_Exercise aim:_
According to the text about the ZCPR33 Programmer's Reference Manual, what does Note 002 discuss?

_Text segment:_
►
The ZCPR33 Programmer's Reference Manual

First, Mr. Ott asked about the "Programmer's Reference Manual" to which I made reference in my ZCPR33 User's Guide. Well, the truth is that after writing the user's guide, I really didn't have energy left for another major manual. Instead, I started to release programming notes one at a time as files on the Z-Nodes. Even at that, I only got to three of them. The files have names of the form Z33PNOTE.###, where "###" is a sequence number. Note 001 deals with the command status flag in the message buffer and the extensions in its use introduced with ZCPR33. Note 002 discusses proper coding techniques for shells under ZCPR33 and later. The third note covers the parsing of files by the Z33 and Z34 command processors. I am tempted to reproduce some of that material here, but then I would surely fail in my resolve to keep this column to a reasonable length. So you will just have to look for them at the Z-Node in your neighborhood. If it is not there, see if the sysop will get a copy from Z-Node #3.
◄
_Recorded data:_
►
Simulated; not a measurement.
{"formula": "Cs2NiO2", "space_group": "I4/mmm", "property": "band gap and magnetic moments under pressure", "method": {"name": "r²SCAN+U+rVV10 (U = 2.4 eV on Ni), from cells of slightly less and more volume with the shape and atoms relaxed, at 0 K", "program": "dft", "known_error": "In our tests of r²SCAN on nine mostly stiff crystals without moments, the gap's dE/d ln V was on average 1.0 eV from the measured one and its dE/dP 7 meV per GPa, though a soft crystal's error per GPa can be many times that, and those tests say nothing of a magnet's slopes."}, "notes": ["The remaining notes are on the crystal's structure and ground state.", "In our tests on oxides, the gap in r²SCAN with a U missed measured ones by 0.5 eV on average, and was about as often too wide as too narrow.", "r²SCAN+U+rVV10 can choose the wrong magnetic order, or give one to a crystal that really has none."], "caution": "Some of these results are doubtful; see the notes after them.", "structure": {"cell": {"a": 4.336, "c": 13.553}, "sites": [["Cs", "4e", 0, 0, 0.3477], ["Ni", "2a", 0, 0, 0], ["O", "4e", 0, 0, 0.1248]], "relaxed_in": "r²SCAN+U+rVV10 (U = 2.4 eV on Ni)", "starting_structure": "a calculated one from the Materials Project"}, "values": {"gap_slope_with_pressure_meV_per_GPa": -21.7, "gap_slope_with_log_volume_eV": 0.62, "least_direct_gap_slope_with_log_volume_eV": 0.42, "log_moment_slope_with_log_volume": 0.08, "hydrostatic_bulk_modulus_GPa": 28.6}, "ground_state": {"method": "r²SCAN+U+rVV10", "program": "dft", "energy_above_hull_meV_per_atom": 0, "band_gap_eV": 2.76, "magnetic_order": "antiferromagnetic"}, "notes_on_the_results": {"notes": ["With 2% less and more volume (steps of 0.02 in ln V), and the shape and atoms relaxed, in the same magnetic order, the pressure changes by +0.60 and −0.54 GPa, which is a bulk modulus of 28.6 GPa. Each 1% of volume changes a by 0.42% and c by 0.17%.", "The r²SCAN+U+rVV10 gap changes by −13 meV when squeezed and by +12 meV when stretched, so dE/d ln V is 0.62 eV and dE/dP is −21.7 meV per GPa.", "The least direct gap changes by −9 meV when squeezed and by +8 meV when stretched, so its dE/d ln V is 0.42 eV and its dE/dP is −14.6 meV per GPa.", "The integral of the spin density's size, which is 0.46 μB per atom, changes by −0.15% when squeezed and by +0.15% when stretched, so d ln m/d ln V is 0.08.", "A slope of under 1 eV in the volume is within the method's error, so even its sign is unsure."]}, "run_times": {"this_property": ["r²SCAN+U+rVV10 relaxation in a fixed cell, 7 runs (10 atoms, 144 k-points, spin-polarised): from 15 s (2 steps) to 24 s (3 steps) on 16 vCPUs (AMD EPYC), summing to 2.2 min.", "r²SCAN+U+rVV10 single point with band energies, 3 runs (10 atoms, 144 k-points, bands at 45 k-points, spin-polarised): 14 to 22 s each on 16 vCPUs (AMD EPYC), summing to 53 s.", "Together these used 50 vCPU-minutes."]}}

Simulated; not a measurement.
{"formula": "Sr2CuAgN", "space_group": "P4/mmm", "property": "electric field gradients and quadrupole couplings", "method": {"name": "r²SCAN", "program": "dft", "known_error": "In our tests on 74 crystals, 83 quadrupole couplings of various elements lay typically 10% from the measured ones, and within 25% four times in five, though small ones can be far off."}, "notes": ["The gradients are for atoms at rest. Vzz is the tensor's principal value of largest size. A coupling is the size of eQVzz/h, for the isotope's tabulated quadrupole moment Q (Stone, IAEA, INDC(NDS)-0833, 2021)."], "caution": "Some of these results are doubtful; see the notes after them.", "structure": {"cell": {"a": 5.384, "c": 3.751}, "sites": [["Sr", "2e", 0, 0.5, 0.5], ["Cu", "1a", 0, 0, 0], ["Ag", "1c", 0.5, 0.5, 0], ["N", "1b", 0, 0, 0.5]], "relaxed_in": "r²SCAN", "starting_structure": "a calculated one from the Alexandria database"}, "values": {"sites": {"Sr": {"Vzz_1e21_V_per_m2": -15.2, "asymmetry": 0.32, "isotope": "87Sr", "quadrupole_coupling_size_MHz": 112, "highest_NQR_line_MHz": 18.5}, "Cu": {"Vzz_1e21_V_per_m2": -8.42, "asymmetry": 0.0, "Vzz_axis": "along c (towards a neighbouring N)", "isotope": "63Cu", "quadrupole_coupling_size_MHz": 44.8, "highest_NQR_line_MHz": 22.4}, "Ag": {"Vzz_1e21_V_per_m2": -5.02, "asymmetry": 0.0}, "N": {"Vzz_1e21_V_per_m2": 3.68, "asymmetry": 0.0, "isotope": "14N", "quadrupole_coupling_size_MHz": 1.82, "highest_NQR_line_MHz": 1.36}}}, "ground_state": {"method": "r²SCAN", "program": "dft", "energy_above_hull_meV_per_atom": 104, "magnetic_order": "none"}, "notes_on_the_results": {"notes": ["By Löwdin's projections, Cu's d orbitals hold 9.57 electrons, and dxy + dx²−y² − (dxz + dyz)/2 − dz² is +0.27, with z along the axis of Vzz. These counts move charge from anions to cations, so they compare only between sites with like neighbours, and to about 0.03 electron. A positive imbalance makes Vzz more positive, but uneven p orbitals, which aren't counted, often outweigh it.", "At Sr, Ag and N, a coarser mesh of k-points may change the gradient by up to a quarter, or by 0.04 × 10²¹ V/m² where it is small."]}, "run_times": {"this_property": ["r²SCAN single point with electric field gradients, 2 runs (5 atoms): 19 s (1,764 k-points) and 34 s (3,630 k-points) on 4 vCPUs (AMD EPYC).", "r²SCAN single point (5 atoms, 784 k-points): 13 s on 4 vCPUs (AMD EPYC).", "Together these used 4.4 vCPU-minutes."]}}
◄
_Response to the task:_
Proper coding techniques for shells under ZCPR33 and later.